**ABOUT THIS TASK:** According to the excerpt on forests and carbon dioxide, what is the main food supply for plants? Please answer in a few words.

**EXCERPT:**
■ ■ ■ ■ ■

One major reason is that forests, like other types of plants, appear to be responding to the rise of carbon dioxide in the atmosphere by growing more vigorously. The gas is, after all, the main food supply for plants. Scientists have been surprised in recent years to learn that this factor is causing a growth spurt even in mature forests, a finding that overturned decades of ecological dogma.

Climate-change contrarians tend to focus on this “fertilization effect,” hailing it as a boon for forests and the food supply. “The ongoing rise of the air’s CO2 content is causing a great greening of the Earth,” one advocate of this position, Craig D. Idso, said at a contrarian meeting in Washington in July.

Dr. Idso and others assert that this effect is likely to continue for the foreseeable future, ameliorating any negative impacts on plant growth from rising temperatures. More mainstream scientists, while stating that CO2 fertilization is real, are much less certain about the long-term effects, saying that the heat and water stress associated with climate change seem to be making forests vulnerable to insect attack, fires and many other problems.

■ ■ ■ ■ ■

**STUDY MATERIAL:**
DFT results

tin lead silicide Sn₂PbSi (R3m, #160), (112̄0) face, film 6.7 angstroms in thickness by r²SCAN => work function 4.77 eV
ordered Hf₀.₅Ti₀.₅Se₂ (C2/m, #12), nanosheet, 2-layer stack by LDA => work function 5.59 eV
intermetallic LiRuGa₂ (110) (Fm3̄m, #225), film 8.6 angstroms in thickness by GGA-PBE => work function 4.23 eV
B27 titanium monosilicide (010), film 9.1 angstroms in thickness by LDA => work function 3.92 eV
CaN2 (I4/mmm), (100) surface, 8.9 Å film by r²SCAN+D4 => work function 2.48 eV
bcc indium metal (110), film 15.8 angstroms in thickness by GGA-PBE => work function 3.90 eV [measured: In (I4/mmm): work function = 4.12 eV]
intermetallic NiAl₂ (001) (Immm, #71), film 4.0 angstroms in thickness by LDA => work function 4.03 eV
gallium(III) antimonide (GaSb) (I4̄m2, #119), (100) face, film 16.3 angstroms in thickness by PBEsol+D3(BJ) => work function 4.31 eV [measured: GaSb (F-43m): work function = 4 eV (single crystal, (100) face, p-type)]
Ta₃Ge₅Si (001) (C2, #5), film 20.3 angstroms in thickness by r²SCAN => work function 4.51 eV
MnP-type vanadium(II) sulfide (100), film 8.8 angstroms in thickness by GGA-PBEsol => work function 4.87 eV
alpha-nickel monosulfide (112̄0) (P6₃/mmc, #194), film 6.8 angstroms in thickness by LDA => work function 5.00 eV
hexagonal tantalum disilicide (0001), film 13.1 angstroms in thickness by vdW-DF2 => work function 4.18 eV [measured: TaSi2 (P6222): work function = 4.71 eV (298 K)]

■ ■ ■ ■ ■

**WRITTEN RESPONSE:** Carbon dioxide